16:59:38.588 INFO  Table ks1.sample1 migrated successfully.
aymkhalil commented 1 year ago

OSS license

Can anyone use this tool or do they need a license for DSBulk ?

Yes. DSBulk switched to Apache License V2 few years ago and permits distribution of the software.

Cassandra compatibility

we must support C_3, C_4 and DSE, IIRC you mentioned that we need different dependencies. That's not a big deal, but do you know if DSBulk will work with all the supported versions ?

Yes, dsbulk supports DSE and C2.1 and later. That covers the table export part. There is also a C*/DSE version dependent logic which translating the schema of the PK to AVRO before sending records to the events topic. That part will be covered by reusing the agent code. In this patch I hardcoded it to use DSE. With some refactoring, we should be able to fully reuse the agent code so the net result, C_3, C_4, DSE will be supported

Dry run mode

We should add a "--dry-run" mode in which we read from Cassandra without writing to Pulsar

+1. I'll capture this requirement

Disk space and retention

We should make it clear that we are storing locally some files, for two reasons:

  1. The local machine must have enough space
  2. The user MUST remember to delete everything, because it may contain sensitive data

+1. Will add to read me. Please note that we can add a flag to automatically delete the local snapshot after the backfilling completes, but we need to highlight that enough disk space should be available. We can consider optimization later on on sending data in batches, delete them from disk, and then continue with other batches which could be over engineering for now.

I suggest to add a flag to auto-delete the data in the end of the procedure (and enable the feature by default)

Yes!

what happens if you run the tool on a non empty directory and you have data from other tables ?

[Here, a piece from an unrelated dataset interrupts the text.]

DFT results

[r2SCAN] CuIr2Zn8 (Immm): permittivity at 633 nm (ε1) = -8.3, permittivity at 633 nm (ε2) = 19
[r2SCAN] La2S4SrY (P2/m): resistivity times mean free path along worst axis = 19.3 ×10⁻¹⁶ Ω m²
[r2SCAN] VFePt6 (P4/mmm): log moment slope with log volume = 0.46, hydrostatic bulk modulus = 253 GPa
[r²SCAN+U] NiO8P2Sn (P21/m): gap slope with pressure = 24.9 meV/GPa, calculated gap slope with log volume = -1.49 eV, calculated least direct gap slope with log volume = -0.85 eV, log moment slope with log volume = -0.03, hydrostatic bulk modulus = 59.8 GPa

Each table will be stored in its own directory following keyspace/tablename heirarcy. If the user have data in the directory with the same keyspace and table name, but those don't actually belong to the table, the tool will not know. Now if the PK mismatches, publishing to events topic would fail, but otherwise the tool doesn't know that the data has been manipulated. One we to mitigate, would be to generate random foldername and a new snapshot every time the tool is run, but that would complicate the capability to resume work after the tool is paused because it will require a manifest file (and the user can still manipulate the file). Encryption is another thing we can consider but for V0 I think the existing model suffices.